APR is used for comparing credit cards and unsecured loans, and is expressed as a percentage of the amount you’ve borrowed. For example, a personal loan with a 15% APR should be cheaper than one with a 17.5% APR, although you should always check the terms and conditions.
It’s worth noting that APR only includes compulsory charges. Some fees, such as payment protection, may not be taken into account, so you should always read the terms and conditions carefully before applying for credit.
APR also doesn’t cover any fines for being late with payments or going over your credit limit.
Also, did you know that credit card providers only actually have to give their advertised APR to 51% of customers that apply? That means that people can sometimes be surprised by the final rate they end up being offered. But if you compare credit cards with Experian, we will show you the rates you’re guaranteed to get, so there are no nasty surprises. Just remember, we’re a credit broker, not a lender†.
Calculating how much you’ll pay in pounds per year can get a little complicated, especially when it comes to credit cards. This is because credit cards have flexible repayments (i.e. you can pay back more one month than another, provided you pay at least the minimum amount), and your provider will usually calculate interest on a monthly or daily basis. So, the amount of interest you pay annually depends on how your balance fluctuates over the year.
For example, if you repay your credit card balance in full and on time every month, you won’t pay any interest at all – no matter what your APR is.
So, APR can be a good way to compare credit cards, but remember that what you actually pay in interest depends on how and when you pay your debt off.

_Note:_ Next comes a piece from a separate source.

(0001) cleavage through a layer of substitutional Cd on Co sites in Co (space group P6_3/mmc) (Cd coverage 4.78 atoms nm⁻² or 1 per 4 primitive 1×1 cells, no net cell charge, cleavage through a 1.98 Å interlayer gap, Cd on the relaxed free surface after separation) was studied in DFT (PBEsol), where its Bader charge of Cd equals 0.13 e, its shortest Cd-Co distance equals 2.628 Å, its height of Cd above the outermost host atom equals 0.93 Å and its magnetic moment of Cd equals 0.07 μB.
Crystal  Symmetry  System  Functional  Ionisation energy [eV]
RbNbAsO5Cl  P4/nmm  (100) surface, 13.4 Å film  HSE06 hybrid DFT  8.48
YScN2(010) surface  C2/m, No. 12  thickness t = 5.0 Å  r2SCAN meta-GGA  2.82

The representative APR is an advertised rate that at least 51% of those accepted for the credit deal will get. That means that almost half the people who are approved for the deal may not be eligible for the advertised rate, and have to pay more.

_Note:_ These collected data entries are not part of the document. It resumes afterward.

1. Ga₅AlP₅As (P1), neutral P antisite on the Ga site (site 4 of 5), 24-atom supercell: DFT (PBEsol) theoretical gap between filled and empty levels 0.000 eV
2. K2CdPbO4 (P2/m), neutral H interstitial, 32-atom cell, from the pure elements: MS0 (remark: doubtful: it includes the strain energy of another functional's geometry) formation energy 0.1 eV
3. CsK₂AsO₄(100) surface (I-42m), thickness t = 15.9 Å: HSE03 theoretical smallest direct gap 4.194 eV
4. Rh3CuGa4 (I4/mmm), (100) surface, 4.0 Å film: HSE06 hybrid DFT (remark: doubtful: it includes the strain energy of another functional's geometry) surface energy 1.4 J/m²
5. SrPd₂ZnGa (I-4m2), neutral vacant Pd site, 25-atom supercell: r2SCAN meta-GGA density of states within about 0.4 eV of the Fermi level 0.426 states/eV per atom
6. VPt5Ni6 (Immm), neutral Ni vacancy (next to 4 Ni, 6 Pt and 2 V), 36-atom cell: r2SCAN meta-GGA mean outward shift of the defect site's first shell of neighbours -0.034 Å, largest shift of a host atom 0.096 Å
7. V₂Mo₇ (P-3m1): r2SCAN meta-GGA lattice constant a 4.394 Å, lattice constant c 8.118 Å
8. ordered InSb₀.₅P₀.₅ (P-4m2): r2SCAN meta-GGA shear modulus (Hill average) 26.48 GPa, Young's modulus (Hill average) 68.14 GPa, energy of mixing from InP and InSb in the F-43m structure 55.04 meV/atom, Poisson's ratio (Hill average) 0.287, longitudinal speed of sound in a polycrystal 4.106 km/s, transverse speed of sound in a polycrystal 2.245 km/s
9. CsRbTlBi, (010)-oriented film, ~9 Å thick, indexed on the ordered crystal's axes: DFT (PBEsol) lattice constant a 4.777 Å, lattice constant b 11.46 Å, mean distance to the nearest neighbour 3.361 Å, height between the outermost atoms 7.335 Å
10. CrF₅ (chromium pentafluoride) (Pbcm): M08-HX theoretical gap between filled and empty levels 7.014 eV, largest spin moment on one atom 1.138 μB
11. BaPb₂S₃ (P-3m1), neutral vacant Pb site, 24-atom supercell: GLLB-SC theoretical widest gap near the Fermi level 1.486 eV, theoretical gap between filled and empty levels 0.559 eV
12. VSiTe (P4/nmm), Se substituting for Te, 1 out of 8: HSE06+D3(BJ) substitution energy -0.4 eV
13. chalcopyrite copper indium diselenide (I-42d), W substituting for In, 1 out of 10: r2SCAN meta-GGA theoretical gap between filled and empty levels 0.000 eV
14. Fe₃Al₂Si₃ (P-1), Co substituting for Al (15-fold site), 1 out of 8: r2SCAN meta-GGA net spin moment of the cell 4 μB, largest spin moment on one atom 2.083 μB
15. LaMn₁₂ (I4/mmm), neutral vacant Mn site (10-fold site), manganese-rich, 26 atoms/cell: DFT (PBEsol) (remark: doubtful) formation energy 2.1 eV
16. CaPtAs(110) surface (Pmc2₁), thickness t = 7.8 Å: HSE06 hybrid DFT theoretical smallest direct gap 0.508 eV
17. YInI₆, neutral vacant I site in a sheet, 32-atom supercell: HSE12s ionization potential 5.5 eV
18. Zr5NbC6 (C2/m), Si substituting for C (site 2 of 2), 1 in 18: N12 density of states within about 0.4 eV of the Fermi level 0.233 states/eV per atom
19. MgPt₆Sn (P4/mmm), neutral Mg antisite on the Sn site, 32-atom simulation cell, with respect to the elemental phases: DFT-LDA (remark: doubtful: it includes the strain energy of another functional's geometry) formation energy -0.6 eV
20. La₂CoNiO₅ (P-1): HSE06 hybrid DFT net magnetic moment 0.3 μB per atom
21. TiMo₂Al (F-43m): rev-vdW-DF2 density of states within about 0.4 eV of the Fermi level 0.919 states/eV per atom
22. RuTlOCl₄, S substituting for Cl in a sheet, 1 out of 16: PET-OMAD-S (machine-learned potential) substitution energy 1.1 eV
23. TaCo₃(10-10) surface (P6₃/mmc), thickness t = 8.8 Å: r2SCAN meta-GGA surface energy 2.5 J/m²
24. Y₂CuTe(110) surface (Cmcm), thickness t = 7.9 Å: r2SCAN meta-GGA mean distance to the nearest neighbour 2.906 Å, distance between the film's outermost nuclei 7.178 Å, shortest distance between two atoms 2.779 Å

A personal APR is the rate you’re actually given - this could be the same as the representative rate, or it could be higher, depending on your eligibility. The lender will usually decide what rate to offer you based on how your credit and financial information matches their criteria.
As a general rule, with a loan, the more you borrow, the lower the APR is likely to be. With credit cards, rates often vary from around 5% to over 30% - the rate you’re offered usually depends on how high your credit score is. It’s worth noting that these rates are usually based on rates for making purchases (e.g. online or instore). Rates for other transactions, such as cash withdrawals, may be different.
Finally, 0% purchase and balance transfer credit cards often have a 0% APR for a promotional period, which typically lasts for anything between three to 40 months. It’s important to stick to the terms and make all payments on time and in full, or you may lose the promotional rate early. Also, it’s best to try and pay off the card before this period ends, or you’ll usually be moved on to a standard variable rate.
A good credit score can help you get the rate you’re looking for – you can get a good idea of your chances of getting the best deals by checking your free Experian Credit Score. You can also see your eligibility for specific credit cards and loans when you compare them with Experian. Just remember, we’re a credit broker, not a lender†.
APRC stands for annual percentage rate of charge. It’s the same as an APR but it's the term used when comparing mortgages and secured loans.
When you apply for a mortgage, you usually either get approved for it or you don’t – unlike credit cards and unsecured loans, you’re unlikely to be offered a different APRC on the same deal according to your credit score.
A mortgage APRC indicates the overall cost of borrowing across the whole term of the mortgage, provided the interest rate doesn’t change. But more often than not, the rate will change – either because you have a variable or tracker rate, or because you decide to remortgage.